**WORK REQUIRED**
Beginning with the first line, transcribe the entries below exactly through the line containing "[HSE06 hybrid DFT] cobalt", inclusive.
··· SUPPLIED DATA
DFT results

[DFT (PBEsol)] HgAg2GeS2Te2 in #42: calculated Eg = 0.00 eV
[DFT-LDA] 2H-aluminum monophosphide, -2.25% biaxial strain in (0001), no Poisson relaxation: calculated Eg = 1.77 eV; vs experiment: unstrained AlP (phase not stated): band gap = 2.5 eV (rounded value)
[HSE06+D3] AuSbS2 in #62: calculated Eg = 1.42 eV
[DFT (PBEsol)] Ce3Co2Zn2 in C2/m, at 6 GPa: calculated Eg = 0.00 eV
[r2SCAN meta-GGA] CdHg2O3 in #36, keeping the Hg2ZnO3 lattice: calculated Eg = 0.42 eV
[HSE06 hybrid DFT] cobalt monoselenide in #87: calculated Eg = 0.00 eV
[HSE06 hybrid DFT] Ti3MnO8 in #166: calculated Eg = 3.10 eV
[HSE06 hybrid DFT] RuIrMnTi in #216: calculated Eg = 0.00 eV
[r2SCAN meta-GGA] YBaSe2F in #123: calculated Eg = 1.99 eV
[SOGGA11-X] Ge2HfZrO6 in #6: calculated Eg = 6.59 eV
[HSE06 hybrid DFT] InCu3SrSe4 in #40: calculated Eg = 1.53 eV
[HSE06 hybrid DFT] lanthanum cobaltate in #127: calculated Eg = 2.37 eV; vs experiment: LaCoO3 (perovskite, R-3c): band gap = 0.5 eV (low-spin state, t2g to eg gap)
[HSE06 hybrid DFT] BiInO3 in Pcca: calculated Eg = 2.56 eV
[HSE06 hybrid DFT] Sc2CoO in #166, uniaxial [0001] strain of -2%: calculated Eg = 0.00 eV
[HSE06 hybrid DFT] Ca2TeSO8 in P-4m2: calculated Eg = 5.15 eV
[DFT-LDA] Ru4Co5 in I4/mmm: calculated Eg = 0.00 eV
[WC] CoIr2Zr in #123, ε_biax = -2.4% in the (100) plane: calculated Eg = 0.00 eV
[HSEsol] omega-titanium, +1.2% shear, axes [11-20] and [1-100]: calculated Eg = 0.00 eV; vs experiment: unstrained Ti (P63/mmc): band gap = 0 eV (a metal, no gap)
[HSE06 hybrid DFT] Al5P2As3 in #119: calculated Eg = 2.14 eV
[WC] Y4C3 in #220, at a pressure of 4.5 GPa: calculated Eg = 0.27 eV
[HISS] Sn2MgO3 in #156: calculated Eg = 2.22 eV
[PBE0-1/3] C12H10CuN12 in #2, ε_biax = -1.5% in the (001) plane: calculated Eg = 5.68 eV
[HSE06 hybrid DFT] Rh2ScYbTe2 in #115, ε_biax = -0.5% in the (001) plane (remark: 4f levels left out): calculated Eg = 0.00 eV
[vdW-DF2] iron monosulfide in #194: calculated Eg = 0.00 eV; vs experiment: FeS (P-62c): band gap = 0.1 eV (p-type)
······
**WRITTEN ANSWER**
DFT results

[DFT (PBEsol)] HgAg2GeS2Te2 in #42: calculated Eg = 0.00 eV
[DFT-LDA] 2H-aluminum monophosphide, -2.25% biaxial strain in (0001), no Poisson relaxation: calculated Eg = 1.77 eV; vs experiment: unstrained AlP (phase not stated): band gap = 2.5 eV (rounded value)
[HSE06+D3] AuSbS2 in #62: calculated Eg = 1.42 eV
[DFT (PBEsol)] Ce3Co2Zn2 in C2/m, at 6 GPa: calculated Eg = 0.00 eV
[r2SCAN meta-GGA] CdHg2O3 in #36, keeping the Hg2ZnO3 lattice: calculated Eg = 0.42 eV
[HSE06 hybrid DFT] cobalt monoselenide in #87: calculated Eg = 0.00 eV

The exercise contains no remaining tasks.